With Tee in such a state, they really had no choice: They had to return to the city and seek the healing they had foregone before.
They carefully bound Tee’s arms and legs – partly to stop her from injuring herself; partly to stop her from injuring them – and Agnarr gently lifted her and carried her back down the corridors they had already explored.
It took them the better part of an hour, but they finally emerged – bedraggled and soaked with blood and ichor – into Greyson House.
They headed down Upper God Way to the Street of a Million Gods and the Temple of Asche, attracting many stares. The priests there explained that Father Mand Scheben was not present in the church that day, but he had left instructions that they were to be offered healing at the lowest of possible costs. This was good news for the party, who still had to dip deep into their funds to afford the several hundred gold pieces required for the necessary components and divine casting.
When the clouds of madness cleared from Tee’s eyes, she was left with two sentences burning in her mind: “The lance is being built. The runebearers will not come in time.” She wasn’t sure what to make of it.
The priests allowed them to use their baths to clean up, and then they headed back towards the Ghostly Minstrel. On their way back, a flying ship passed overhead. This startled most of the group, but Tee described it as a common sight in Ptolus – the aeroship of House Shever.
When they reached the Ghostly Minstrel, Tee pulled Ranthir to one side and told him the phrase she had emerged with from her madness. He wasn’t sure what it meant either, but he promised to research it the next time he went to the Delver’s Guild Library.
…which turned out to be immediately after dinner. Ranthir and Elestra both headed to the library. While Ranthir researched the things Tee had asked him to look into, Elestra read up on Ghul the Skull-King. What she found confirmed their suspicion that the complex they were exploring was connected with him: There was, in fact, an expansive construction beneath Ptolus referred to collectively as “Ghul’s Labyrinth”. The Delver’s Guild believed that these were the breeding chambers, barracks, and laboratories of Ghul during his dark reign. Much of the treasure drawn up from the depths came from chambers within the Labyrinth. Many delvers were even reporting the discovery of chambers protected with ancient preservation magicks – their contents untouched through the eons. (When Elestra briefed the rest of the group on what she’d found, Dominc grimaced: “Preserved corpses… No… Well, I hope not…”) To find an unexplored section of the Labyrinth, as they had done, promised many rewards.

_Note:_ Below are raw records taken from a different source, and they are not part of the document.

DFT results

When the (210) face of Ca<sub>2</sub>Au<sub>2</sub>Bi in P4/mbm, no. 127 is calculated with r2SCAN+rVV10, the surface energy σ is 0.9 J m⁻². We ran r2SCAN on MnGe in P4/mmm, no. 123 and found that its heat of formation is 0.0 eV atom⁻¹. When Ca<sub>3</sub>N<sub>2</sub> in C2/m, no. 12 is calculated with r2SCAN, the mass per unit volume is 2.88 g/cm³, the decomposition energy ΔE<sub>d</sub> (compound minus competing phases) is 39 meV atom⁻¹ and the cohesion energy is 4.09 eV atom⁻¹. In the lab, Ca3N2 (β, pseudohexagonal) shows a density of 2.67 g/cm³ (theoretical density). When Ag<sub>2</sub>O<sub>3</sub> in Fdd2, no. 43 is calculated with r2SCANh, the computed band gap is 1.5 eV. We ran r2SCAN on Mg<sub>6</sub>PdIn<sub>3</sub> in P2<sub>1</sub>/m, no. 11 and found that its magnetization M is 0.0 μB/atom. When ZrTi<sub>2</sub>Bi in Cmcm, no. 63 is calculated with r2SCAN, the mass per unit volume is 7.86 g/cm³, the decomposition energy ΔE<sub>d</sub> (compound minus competing phases) is -47 meV atom⁻¹, the cohesion energy is 4.65 eV atom⁻¹ and the DOS at the Fermi level is 0.53 per eV per atom. When BaCaAl<sub>4</sub>O<sub>8</sub> in Imm2, no. 44 is calculated with HSE06, the cell volume per atom is 13 Å3/atom. We ran HSE06 on Sc<sub>6</sub>CN<sub>2</sub> in C2/m, no. 12 and found that its computed band gap is 0.0 eV. When the (312) face of Zn<sub>4</sub>BeS<sub>5</sub> in I-4, no. 82 is calculated with r2SCAN, the surface energy σ is 0.6 J m⁻². When the neutral Li vacancy in Li<sub>3</sub>MnO<sub>3</sub> in P4<sub>2</sub>/mnm, no. 136 (in the lithium-rich limit) is calculated with r2SCAN, the E<sub>form</sub> is 3.9 eV. When the (111) face of L12 FePd<sub>3</sub> in Pm-3m, no. 221 is calculated with BEEF-vdW, on RPBE's structures, the adsorption energy ΔE_H calculated with the BEEF-vdW functional is -0.21 eV, the adsorption energy ΔE_O calculated with the BEEF-vdW functional is 0.62 eV and the BEEF-vdW adsorption energy of H relative to that of O is -0.83 eV. When the (311) face of Na<sub>6</sub>CoF<sub>8</sub> in Fm-3m, no. 225 is calculated with r2SCAN (remark: may be polar), the surface energy σ is 0.7 J m⁻². When NaBa3Ir2O9 in P63/mmc is calculated with r2SCAN, the cell volume per atom is 14 Å3/atom. In the lab, it shows a volume of 14.50 Å³/atom (diffraction). When the (102) face of CuAlSeS in I2<sub>1</sub>2<sub>1</sub>2<sub>1</sub>, no. 24 is calculated with r2SCAN+rVV10, the surface energy σ is 0.7 J m⁻². We ran r2SCAN+U on CuNbO<sub>3</sub> in R3c, no. 161 and found that its mass per unit volume is 6.08 g/cm³ and its decomposition energy ΔE<sub>d</sub> (compound minus competing phases) is 53 meV atom⁻¹. We ran r2SCAN on Hf<sub>6</sub>AlN in R-3, no. 148 and found that its cell volume per atom is 19 Å3/atom. When the (131) face of ScIn<sub>2</sub> in Cmmm, no. 65 is calculated with RPBE, the E<sub>ad</sub> of H using RPBE is -0.45 eV, the RPBE-calculated adsorption energy E<sub>ads</sub> for OH is -1.59 eV and the relative adsorption energy E<sub>ad</sub>(H) − E<sub>ad</sub>(OH) at the RPBE level is 1.13 eV. When Sc<sub>2</sub>Co<sub>21</sub>B<sub>6</sub> in Fm-3m, no. 225 is calculated with r2SCAN, the mass per unit volume is 7.93 g/cm³, the decomposition energy ΔE<sub>d</sub> (compound minus competing phases) is 43 meV atom⁻¹, the cohesion energy is 5.17 eV atom⁻¹ and the DOS at the Fermi level is 0.85 per eV per atom. When the (121) face of Mn<sub>2</sub>Ga<sub>3</sub> in P4/m, no. 83 is calculated with r2SCAN (remark: on (121), O next to Ga and Mn, H to Mn), the energy of dissociatively adsorbed H<sub>2</sub>O with adjacent fragments, using the r²SCAN functional is -0.61 eV. When MgGa<sub>2</sub>SiN<sub>4</sub> in I-42m, no. 121 is calculated with HSE06, the cell volume per atom is 11 Å3/atom. We ran r2SCAN on the (112) face of TiV<sub>2</sub>Mo in Immm, no. 71 and found that its workfunction is 4.5 eV. When LiCu<sub>2</sub>P<sub>2</sub> in I4/mmm, no. 139 is calculated with r2SCAN, the heat of formation is -0.4 eV atom⁻¹. We ran r2SCAN on Ba<sub>8</sub>SrAu<sub>4</sub>ReO<sub>16</sub> in Pm, no. 6 and found that its cell volume per atom is 19 Å3/atom. We ran r2SCAN+rVV10 on La16TiCu15Sb32 in I-42m and found that its magnetization M is 0.0 μB/atom.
Calculated properties

GGA-PBEsol run on In2BNP2 (space group P3m1, trigonal) finished: a-axis length = 3.598 angstrom, unit cell dimension c = 9.201 angstrom
GGA-PBEsol run on PbSnSe2 (space group C2/m, monoclinic) finished: a-axis length = 7.375 angstrom, unit-cell parameter b = 4.260 angstrom, unit cell dimension c = 20.85 angstrom, density ρ = 7.361 g cm⁻³, mean distance to the closest neighbouring atom = 3.000 angstrom, avg. distance from Se to its 6 NNs = 3.011 angstrom
r2SCAN meta-GGA run on TaW6Al (space group P4/mmm, tetragonal), neutral W-on-Ta antisite, 32-atom cell, from the pure elements finished: formation enthalpy = 0.1 eV
r2SCAN meta-GGA run on Cd3Se2Te (010) (space group Imm2, orthorhombic), 6.6 Å film finished: electron affinity (EA) = 3.9 eV
r2SCAN meta-GGA run on Li4NpO5 (space group I4/m, tetragonal), neutral vacant O site (next to 5 Li and 1 Np), 30-atom cell finished: net spin magnetisation per cell = 5 μB, maximum local spin moment = 2.135 μB
GGA-PBEsol run on M-type gadolinium tantalate (space group C2/c, monoclinic), Au replacing Ta, 1 in 4 finished: net spin magnetisation per cell = 28 μB, maximum local spin moment = 6.856 μB
PET-OMat-S (machine-learned potential) run on LaNi2GeN (space group Cmcm, orthorhombic) finished: lowest zone-centre optic mode frequency (negative when imaginary) = 96.56 cm-1
PET-MAD-S 1.6 (machine-learned potential) run on BaSe2S (space group P-421m, tetragonal), Ca replacing Ba, 1 in 8 finished: substitutional energy = 1.0 eV
GGA-PBEsol run on InAl4N5 (100) (space group I-4, tetragonal), 10.6 Å film finished: calculated minimum direct energy gap = 0.846 eV; vs measured: Al0.8In0.2N (alloy, P63mc): band gap 4.44 eV (film, in the basal plane, 300 K, spectroscopic ellipsometry)
r2SCAN+rVV10+SOC run on Zr3Ta2AlC2 (space group P3m1, trigonal) finished: N(E) within ~0.4 eV of EF = 0.578 states/eV per atom
GGA-PBEsol run on Ba2SeH2 (space group P-3m1), (10-11) surface, 10.4 Å film finished: electron affinity (EA) = 0.8 eV
vdW-DF-C09 run on Y2RuF2 (100) (space group I4/mmm, tetragonal), 3.5 Å film finished: N(E) within ~0.2 eV of EF = 0.215 states/eV per atom
r2SCAN meta-GGA run on tritin tetroxide (Sn3O4) (space group P21/c, monoclinic), Tl replacing Sn (3-fold site), 1 in 12 (remark: doubtful: it includes the strain energy of another functional's geometry) finished: substitutional energy = 2.0 eV
TASK run on InB4N4P (space group R3m, rhombohedral), neutral vacant B site (site 1 of 4), 40-atom cell finished: N(E) within ~0.4 eV of EF = 0.135 states/eV per atom
MACE-MPA-0 (machine-learned potential) run on Pb2SnSe3 (010) (space group Cmmm, orthorhombic), 9.1 Å film finished: surface energy = 0.2 J/m²
r2SCAN+SOC run on niobium (Nb) (space group Fd-3m, cubic) finished: N(E) within ~0.2 eV of EF = 0.964 states/eV per atom
HSE06 hybrid DFT run on Ti6NO (space group R-3, rhombohedral), F replacing O, 1 in 4 finished: substitutional energy = 2.2 eV
r2SCAN meta-GGA run on Lu2InF7 (space group Cmmm, orthorhombic) finished: onset of the high-absorption region (α ≥ 10/μm) = 4.861 eV, reflectivity at 589 nm = 6.285 %, refractive index at 589 nm = 1.669, k (589 nm) = 0.000, refractive index at 193 nm = 0.896, k (193 nm) = 0.552
r2SCAN meta-GGA run on MnBiS2Cl (010) (space group Pnma, orthorhombic), 3.8 Å film (remark: not the ground state) finished: electron affinity (EA) = 4.1 eV
r2SCAN meta-GGA run on TaMnFeSn (space group F-43m, cubic) finished: enthalpy of formation = 0.1 eV/atom
PBEsol+D3 run on Cd5SeTe4 (100) (space group Imm2, orthorhombic), 9.1 Å film (remark: doubtful: it includes the strain energy of another functional's geometry) finished: surface energy = 0.4 J/m²
PET-OMat-S (machine-learned potential) run on Ge7Si5C4 (space group P1, triclinic), P replacing C (site 1 of 4), 1 in 8 finished: substitutional energy = -1.2 eV
PBEsol+DMFT run on Fe5Pt4Pd (space group P4/mmm, tetragonal) finished: largest paramagnetic-state d-shell local moment at long times = 2.666 μB, maximum short-time (τ = 0) d-shell moment = 2.863 μB
rev-vdW-DF2 run on Ge4SSe3 (space group Cmc21, orthorhombic), free-standing 2D crystal, 2 layers finished: energy of cleavage = 0.5 J/m²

With DFT (PBE), we obtain for V substituting for Cd in MgCdTe2 [R3m] (under +0.75% of biaxial strain in the (0001) plane ({111} on the underlying cubic axes), 14.3% V) a theoretical largest energy gap near the Fermi level of 0.742 eV and a theoretical occupied-unoccupied gap of 0.163 eV.
Calculations on a neutral Se vacancy (V_Se) in Pb5S3Se2 [C2/m] (30 atoms/cell) with r2SCAN meta-GGA yield a theoretical largest energy gap near the Fermi level of 0.415 eV and a theoretical occupied-unoccupied gap of 0.415 eV.
With DFT (PBE), we obtain for a neutral H interstitial in willemite-II Si3N4 [I-43d] (28-atom cell) a theoretical largest energy gap near the Fermi level of 3.962 eV and a theoretical occupied-unoccupied gap of 0.000 eV. Measurements on undoped Si3N4 (amorphous) find a band gap of 5.0 eV (stoichiometric).
With DFT-LDA, we obtain for ringwoodite (dimagnesium silicate) a theoretical largest energy gap near the Fermi level of 4.609 eV and a theoretical occupied-unoccupied gap of 4.609 eV. In the lab, Mg2SiO4 (forsterite, Pnma) shows an optical gap of 7.5 eV (single crystal, onset of absorption, possibly excitonic, band gap may be higher, optical transmission).
With PBEsol0, we obtain for tetragonal SiS2 [I-42d] a theoretical largest energy gap near the Fermi level of 4.841 eV and a theoretical occupied-unoccupied gap of 4.841 eV.
With PBE0, we obtain for a neutral Ge antisite on the Sn site (Ge_Sn) in Ge7Sn [Pmn21] (32 atoms/cell) (remark: doubtful) a theoretical largest energy gap near the Fermi level of 0.348 eV and a theoretical occupied-unoccupied gap of 0.348 eV. In experiments on Ge7Sn (alloy, Fd-3m), the band gap is 0.46 eV (film, 295 K, photoluminescence peak).
With LAK, we obtain for Na2CdSiO4 [C2221] a theoretical largest energy gap near the Fermi level of 2.986 eV and a theoretical occupied-unoccupied gap of 2.986 eV.
Calculations on a neutral Zr antisite on the Hf site (Zr_Hf) in Hf2ZrSe6 [C2/m] (27 atoms/cell) with rev-vdW-DF2 yield a theoretical largest energy gap near the Fermi level of 0.364 eV and a theoretical occupied-unoccupied gap of 0.364 eV.
With HSE06@PBE, we obtain for OsAl2 [I4/mmm] (under -1.6% of biaxial strain in the (001) plane) (remark: doubtful: the step to a band edge, which was taken from another method's bands, may not hold here) a theoretical largest energy gap near the Fermi level of 1.050 eV and a theoretical occupied-unoccupied gap of 1.050 eV.
With r2SCAN meta-GGA, we obtain for a neutral Sn vacancy (V_Sn) (next to 6 S) in Sn4S7Se [R3m] (24 atoms/cell) a theoretical largest energy gap near the Fermi level of 0.698 eV and a theoretical occupied-unoccupied gap of 0.698 eV.
With HSE06 hybrid DFT, we obtain for MnS (manganese monosulfide) [Cmc21] a theoretical largest energy gap near the Fermi level of 3.708 eV, a theoretical occupied-unoccupied gap of 3.708 eV and a largest on-site spin moment of 4.209 μ_B. In the lab, MnS (α, Fm-3m) shows an ordered moment of 5 μB (for Mn, 4.2 K).
Calculations on Hf incorporated on the Ta sublattice (Hf_Ta) in TaNbO5 [P2/m] (1 in every 4 substituted) with BLYP yield a theoretical largest energy gap near the Fermi level of 2.189 eV and a theoretical occupied-unoccupied gap of 0.000 eV.
With HSE06 hybrid DFT, we obtain for Nb2O5 (niobia) [Pbam] a theoretical largest energy gap near the Fermi level of 4.011 eV and a theoretical occupied-unoccupied gap of 4.011 eV. Experiment gives Nb2O5 (phase not stated) a band gap of 3.4 eV (n-type).
With BLYP, we obtain for Ga3AlP4 [P-4m2] a theoretical largest energy gap near the Fermi level of 1.748 eV and a theoretical occupied-unoccupied gap of 1.748 eV.
With DFT (PBE), we obtain for a neutral Te vacancy (V_Te) (site 1 of 4) in SnGe4STe4 [Cm] (30 atoms/cell) (remark: doubtful) a theoretical largest energy gap near the Fermi level of 0.429 eV.
With DFT-LDA, we obtain for BiGaO3 [R3c] a theoretical largest energy gap near the Fermi level of 2.812 eV and a theoretical occupied-unoccupied gap of 2.812 eV.
With PBE0@PBE, we obtain for Hf incorporated on the Zr sublattice (Hf_Zr) (site 1 of 2) in Zr2GeSiO8 [I-4] (1 in every 4 substituted) a theoretical largest energy gap near the Fermi level of 6.848 eV and a theoretical occupied-unoccupied gap of 6.848 eV.
Calculations on Ga substituting for Zn (site 2 of 4) in Mg2Zn4S3Se3 [P3m1] (1 in 12) with DFT (PBEsol) (remark: doubtful: the moment doesn't fit the electron count, so bands are partly filled on this k-mesh) yield a theoretical largest energy gap near the Fermi level of 1.125 eV and a theoretical occupied-unoccupied gap of 0.000 eV.
Calculations on orthorhombic magnesium silicon nitride [Pna21] with DFT (PBEsol) yield a theoretical largest energy gap near the Fermi level of 4.037 eV and a theoretical occupied-unoccupied gap of 4.037 eV. When it is measured, the band gap is 5.6 eV (X-ray emission and absorption).
With PBE0@PBE, we obtain for the neutral Te self-interstitial (Te_i) in W3MoSe7Te [P3m1] (36 atoms/cell) (remark: doubtful: the cells may differ in a second way, such as a distortion that only some of them made, so their differences needn't come from the stated change) a theoretical largest energy gap near the Fermi level of 1.506 eV and a theoretical occupied-unoccupied gap of 1.506 eV.
Calculations on a neutral O vacancy (V_O) in LiCuO [Cmme] (24 atoms/cell) with B3LYP yield a theoretical largest energy gap near the Fermi level of 3.097 eV and a theoretical occupied-unoccupied gap of 3.097 eV.
With DFT (PBE), we obtain for Ga substituting for Cd in Mg2CdZnO4 [P4mm] (1 in 4) a theoretical largest energy gap near the Fermi level of 0.567 eV and a theoretical occupied-unoccupied gap of 0.000 eV.
With SCAN, we obtain for Bi incorporated on the Ge sublattice (Bi_Ge) in GeSiO4 [Cmmm] (1 in every 4 substituted) (remark: doubtful) a theoretical largest energy gap near the Fermi level of 1.162 eV.
With HSE06 hybrid DFT, we obtain for Ge2SiN4 [Cc] a theoretical largest energy gap near the Fermi level of 4.039 eV and a theoretical occupied-unoccupied gap of 4.039 eV.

Tee, meanwhile, bought a newssheet for a copper piece and browsed through it while she taught Dominic the rules of dragonscales. She discovered that earlier that day an older, well-known, and well-liked City Watch guard named Devaral Unissa had been found killed with the shape of a raven carved into his chest. This was the sign of a gang-killing by Kevris Killraven’s men.
Agnarr, boozing it up, was hearing the same thing from others in the Ghostly Minstrel’s bar. Tee was surprised to hear that the Killravens were now considered to rival the Balacazars as the premiere criminal gang in the town. When she had left Ptolus a little more than a year before, the Killravens had only just arrived in town. It was rumored that many of Kevris’ top lieutenants had come with her from out of town.
After talking it over, Tee and Dominic decided to head over to the Cloud Theater and try to talk to the “Dullin boy”. Tee was convinced that this boy’s life was in danger, and she wanted to warn him.